Friday 14 August 2009

Law and Occupation

Law and Occupation



Someone with the tag "Kung Fu Jew" left this comment on a previous post
I think we need to acknowledge that warfare is indeed changing since Israel's inception. But all I'm sensing here is disgruntled complaints about how it's not fair that Israel can't play by the older, more barbaric set of rules. Or how other countries can get away with it, but Israel can't. Suggesting that we lower the bar for Israel, not raise it for other countries, strikes me as wrong.There is a necessary adaptation to a new contemporary understanding of war that the world must make. Changing our international laws of war to account for guerrilla terrorism is part of that. But at least America's public voted down Bush's version of the answer. (And largely Israel's answer, by similarity.) I also think it's fair to say that Israel can't be sympathized with for trying to fight an unjust war justly. Having done work in the territories, I can say that I don't need the majority voices to tell me that what goes on there is unacceptable. I have eyes, it's pretty plain to me that settlement expansion and a majority of the security barrier are not for security at all. There is no just war Israel can fight until the occupation is over. And I feel comfortable with that.

Short and pungent.

Kung Fu blogs at Judaism Without Borders. So here's my response.

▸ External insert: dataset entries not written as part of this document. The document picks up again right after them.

When ordered In0.5Al0.5F3 in Imma, #74 (ion: F, by: interstitial, directions: 1) is calculated with a learned potential (on structures that it relaxed and DFT didn't), the migration energy of interstitial fluorine from a machine-learned potential is 1.04 eV.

Computed values

When N2* dissociation to 2 N* on CN/Mo(110) at a coverage of 5.3 CN/nm² (lateral cell area: 1.12 nm²) is calculated with harmonic transition-state theory on rev-vdW-DF2 (remark: this method missed its lab check on clean surfaces' barriers; the layer rearranges into a higher form than its reference, and a lower one may exist; any barrier to entering the layer is left out), the log10 of the reactive sticking probability at 300 °C, assuming no blocking by the layer is -3.9.
We ran harmonic transition-state theory on optB88-vdW//rev-vdW-DF2 on the reaction Ru(EtCp)(dmpd)* → Ru(EtCp)* + dmpd* on Ru(0001) precovered with 5.0 H per nm² (1.59 nm² cell, dmpd: 2,4-dimethylpentadienyl) (remark: the same calculation in rev-vdW-DF2 missed its lab check on clean surfaces' barriers; the search may have missed a lower arrangement of the layer; any barrier to entering the layer is left out; DFT didn't follow the whole path; may be too fast, as any rise to the separated fragments isn't counted) and found that its log10 of the reactive sticking probability at 300 °C, assuming no blocking by the layer is 0.0.
When the reaction Rh(acac)(CO)2* → Rh(acac)(CO)* + CO* on Rh(111) precovered with 23.5 B per nm² (1.57 nm² cell, acac: acetylacetonate) is calculated with harmonic transition-state theory on optB88-vdW//rev-vdW-DF2 (remark: the same calculation in rev-vdW-DF2 missed its lab check on clean surfaces' barriers; the layer has a lower arrangement that the search missed; the surface itself rearranges; the search may have missed a lower arrangement of the layer; only an estimate, as no saddle converged; may be too fast, as any rise to the separated fragments isn't counted), the base-10 logarithm of the reactive sticking coefficient at 300 °C is 0.0.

Calculated properties

crystal & system & method & remark & energy barrier for moving the defect-free domain wall over the same wall area [eV] \\
\hline
Pb-site vacancy defect within a 180° ferroelectric domain wall lying in the (100) plane of tetragonal PbTiO$_3$ & a, b lattice-matched to SrTiO$_3$, defect charge -2 e, position (0, 0, 0) in fractions of the non-polar parent unit cell, 1 defect/65 Å² of domain wall, wall constrained to stay flat while moving & r2SCAN on r2SCAN+rVV10 geometries & not checked against measurements & 0.331 \\
Al vacancy at the 180° domain wall on (10$\bar{1}$0) in wurtzite AlN & zigzag inversion domain boundary (IDB*), charge state q = -3, one defect per 185 Å² of wall, planar wall motion & HSE06 on r2SCAN+rVV10 geometries & not checked against measurements & 5.947 \\
N substituting for O at a (11$\bar{2}$0)-oriented 180° domain wall in R3c LiNbO$_3$ & wall of Y type, charge -1, defect at (0.875, 0.25, 0.625) in the non-polar parent phase's rhombohedral cell, coverage of one defect per 82 Å² of wall & r2SCAN on r2SCAN+rVV10 geometries & not checked against measurements & 0.214 \\
Sn in place of Al at the 180° domain wall on (11-20) in wurtzite AlN & the armchair inversion boundary, charge +1, one defect per 107 Å² of wall, wall moving held flat & HSE06 on r2SCAN+rVV10 geometries & not checked against measurements & 2.017 \\
Ti in place of Al at the 180° domain wall on (21-30) in wurtzite AlN & an IDB* with a kink every 2½ cells, whose step moves those kinks, charge +1, one defect per 82 Å² of wall & HSE06 on r2SCAN+rVV10 geometries & not checked against measurements & 1.011 \\
paired La_Hf and V_O at the 180° DW on (010) in o-HfO$_2$ (Pca2_1) & sign change of the tetragonal order parameter at a locally Pbca wall, polar sheets in register, charge +1 defect at (x, y, z) = (0, 0, 0) and (-0.25, -0.25, 0.25) of the nonpolar parent cell, 3-fold O site, one such defect every 53 Å² of wall, O crosses the metal plane during wall migration & LDA on r2SCAN+rVV10 geometries & not checked against measurements & 0.840 \\
a proton bound to O at the head-to-tail 90° domain wall on (101) in tetragonal PbTiO3 & charge +1, defect at (0.5, 0.5, 0) of the non-polar parent's cell, one defect per 89 Å² of wall & r2SCAN on r2SCAN+rVV10 geometries & not checked against measurements; a lower bound & 0.047 \\
Si in place of Al at the 180° domain wall on (10-10) in wurtzite AlN & the zigzag inversion boundary IDB*, at -2% biaxial strain across the polar axis, charge +1, one defect per 92 Å² of wall, wall moving held flat & r2SCAN+rVV10 & not checked against measurements & 3.814 \\
N-doped 180° (010) domain wall (N on the O site) in the polar orthorhombic Pca2_1 phase of HfO$_2$ & with the tetragonal pattern kept and the polar layers in register, at -1% biaxial strain across the polar axis, charge -1, defect at (0.25, 0.25, 0.25) of the non-polar parent's cell, 4-fold O site, one defect per 53 Å² of wall, wall moving with oxygen staying in its cation tetrahedron & HSE06 on r2SCAN+rVV10 geometries & not checked against measurements & 0.193 \\
Si in place of Hf at the 180° domain wall on (100) in polar orthorhombic (Pca21) Hf0.5Zr0.5O2 & with the tetragonal pattern reversed and the polar layers in register, cations ordered in planes that alternate along c, charge 0, defect at (0, 0, 0) of the non-polar parent's cell, one defect per 51 Å² of wall, wall moving with oxygen crossing the cation plane & LDA on r2SCAN+rVV10 geometries & not checked against measurements & 0.138 \\
paired La_Hf and V_O at the 180° DW on (010) in o-Hf$_{0.5}$Zr$_{0.5}$O$_2$ (Pca2_1) & Pbca-like DW, reversed tetragonal mode, in-register polar layers, c-layered cations, q = +1, pair at nonpolar parent positions (0, 0, 0) and (0.25, -0.25, 0.25), O site (CN = 3), A$_{DW}$ = 53 Å² per pair, DW motion via the through-cation-plane O path & HSE06 on r2SCAN+rVV10 geometries & not checked against measurements & 0.849 \\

Q: What does PBEsol give for Si: silicon with 1 C and 2 H added, structure 3764b6?
A: The energy change from the start is 0.68 eV.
Computed values

Crystal	Space group	Method	Remark	Energy of mixing from SrTiO3 and CaTiO3 in the Pm-3m structure [meV/atom]
ordered Sr$_{0.5}$Ca$_{0.5}$TiO$_{3}$	Fm$\bar{3}$m, cubic	r2SCAN	doubtful: the cell and its end members may not have kept one structure	2.747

Israel plays according to the laws of war. It is more scrupulous about it than any other country, as I document on this blog with regularity.

The problem with the criticism of Israel which pretends to be based on international law is that it isn't. It's based upon an imaginary version of international law – and yes, this imaginary version is not used for any other country. This is hypocrisy and antisemitism, both.

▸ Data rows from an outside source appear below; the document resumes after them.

crystal, symmetry, case, functional, result
orthorhombic B₂Ru, -, "(100) face, 10.0 Å film", r2SCAN, average nearest-neighbor distance 1.898 Å; height difference between the highest and lowest nuclei in the film 8.467 Å; shortest interatomic distance d_min 1.710 Å
cubic PdSe₂, -, "(100) face, 6.2 Å film", PBE, average nearest-neighbor distance 2.490 Å; height difference between the highest and lowest nuclei in the film 4.836 Å; shortest interatomic distance d_min 2.461 Å
hexagonal Nb₂P₃Ta, P6̄m2, "(112̄0) face, 8.3 Å film", PBE, average nearest-neighbor distance 2.494 Å; height difference between the highest and lowest nuclei in the film 6.716 Å; shortest interatomic distance d_min 2.454 Å
orthorhombic C₃NbTa₂, Immm, "(001) face, 14.3 Å film", PBE, average nearest-neighbor distance 2.189 Å; height difference between the highest and lowest nuclei in the film 12.72 Å; shortest interatomic distance d_min 2.097 Å
TaAl, R-3m, "(10-10) surface, 5.9 Å film", PBE, average nearest-neighbor distance 2.743 Å; height difference between the highest and lowest nuclei in the film 4.550 Å; shortest interatomic distance d_min 2.725 Å
tetragonal ordered Mg₀.₇₅Zn₀.₂₅O, P4/mmm, "(110) face, 10.6 Å film", PBEsol, average nearest-neighbor distance 2.098 Å; height difference between the highest and lowest nuclei in the film 8.596 Å; shortest interatomic distance d_min 2.078 Å
Ca2InN, Cmcm, "(001) surface, 12.5 Å film", PBE, average nearest-neighbor distance 2.522 Å; height difference between the highest and lowest nuclei in the film 10.32 Å; shortest interatomic distance d_min 2.337 Å
rhombohedral Bi₂GeTe₄, R3̄m, "free-standing 2D crystal, 2 layers", rev-vdW-DF2, average nearest-neighbor distance 3.040 Å; vertical height h between the lowest and highest atoms 24.98 Å; average spacing between adjacent layers 13.93 Å
monoclinic CoP₂, P2₁/c, "(010) face, 8.3 Å film", PBE, average nearest-neighbor distance 2.172 Å; height difference between the highest and lowest nuclei in the film 7.069 Å; shortest interatomic distance d_min 2.112 Å
monoclinic Co₂NiSi₂V, P2₁/m, "(010) face, 5.3 Å film", PBEsol, average nearest-neighbor distance 2.283 Å; height difference between the highest and lowest nuclei in the film 3.908 Å; shortest interatomic distance d_min 2.250 Å
monoclinic ordered GaSe₀.₆₂₅S₀.₃₇₅, Cm, "free-standing 2D crystal, 1 layer", PBE+D3(BJ), average nearest-neighbor distance 2.412 Å; vertical height h between the lowest and highest atoms 4.918 Å; lattice constant a 3.716 Å; lattice parameter b 12.84 Å
rhombohedral Fe₆Ge₄Li, R3̄m, "(0001) face, 12.7 Å film", PBEsol, average nearest-neighbor distance 2.431 Å; height difference between the highest and lowest nuclei in the film 11.53 Å; shortest interatomic distance d_min 2.412 Å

Calculated properties

1. FeCoGa (I4mm), (100) facet, 4.3 Å film: HSE06 hybrid DFT total magnetic moment per atom 1.68 μ_B/atom
2. MnFe (P-6m2), (11-20) facet, 8.5 Å film: GGA-PBEsol (remark: doubtful) total magnetic moment per atom 0.58 μ_B/atom
3. K2VBr6 (C2/m), (001) facet, 11.8 Å film: vdW-DF2 total magnetic moment per atom 0.11 μ_B/atom
4. Ti2WCo3Ge3 (Amm2), (010) facet, 5.2 Å film: r2SCAN meta-GGA total magnetic moment per atom 0.57 μ_B/atom
5. BaCoF6 (R-3m): r2SCAN meta-GGA total magnetic moment per atom 0.62 μ_B/atom
6. U2Fe2Sn (P4/mbm), (100) facet, 3.6 Å film: DFT-LDA total magnetic moment per atom 0.62 μ_B/atom
7. Ni2Cu (I41/amd), (001) facet, 10.5 Å film: r2SCAN+rVV10 total magnetic moment per atom 0.40 μ_B/atom
8. TiMnPtAl (F-43m), (110) facet, 8.5 Å film: r2SCAN+rVV10 (remark: doubtful) total magnetic moment per atom 0.50 μ_B/atom
9. CaLaCo4P4 (P4/mmm): r2SCAN+SOC total magnetic moment per atom 0.30 μ_B/atom
10. Mn2Co4Au2N (I4/mmm): HSE06 hybrid DFT total magnetic moment per atom 1.66 μ_B/atom
11. ScMnRh2 (Fm-3m): r2SCAN meta-GGA total magnetic moment per atom 1.11 μ_B/atom
12. VS (P-6m2), (11-20) surface, 6.2 Å film: PBEsol+SOC total magnetic moment per atom 0.41 μ_B/atom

America's public is just fine with the fact that its own way of waging war is far less scrupulous about the laws of war than that of Israel, again a point I make regularly on this blog. Moving from the Bush to the Obama administration has not changed this. Collateral damage is acceptable to Americans to a degree Israel would never dream of; Obama has no intention of changing this because it's the American way of war, though in Afghanistan at the moment the Americans are beginning to be more careful: for tactical reasons, not moral or legal ones.

Settlement expansion in the West Bank is far more limited than you think. The security barrier incorporates less than 5% of the West Bank. Moreover, it has proved to be wildly successful in saving lives.

The war isn't about the occupation. Israel offered to disband most settlements and end the occupation in July 2000 and the Palestinians answered with a wave of suicide murders. Israel unilaterally ended its occupation of Gaza in 2005, and the Palestinians answered with thousands of rockets at civilians. In both cases the Palestinian violence eventually ended when Israel responded with effective violence, thereby proving that its reaction had been proportional to the threat – which takes us back to international law.

The war is about Israel's right to exist. Even prominent Palestinian apologists such as Agha and Malley now admit this. The Palestinians, to give them credit, never said otherwise. Never. Our problem was that we weren't listening to what they were saying quite openly.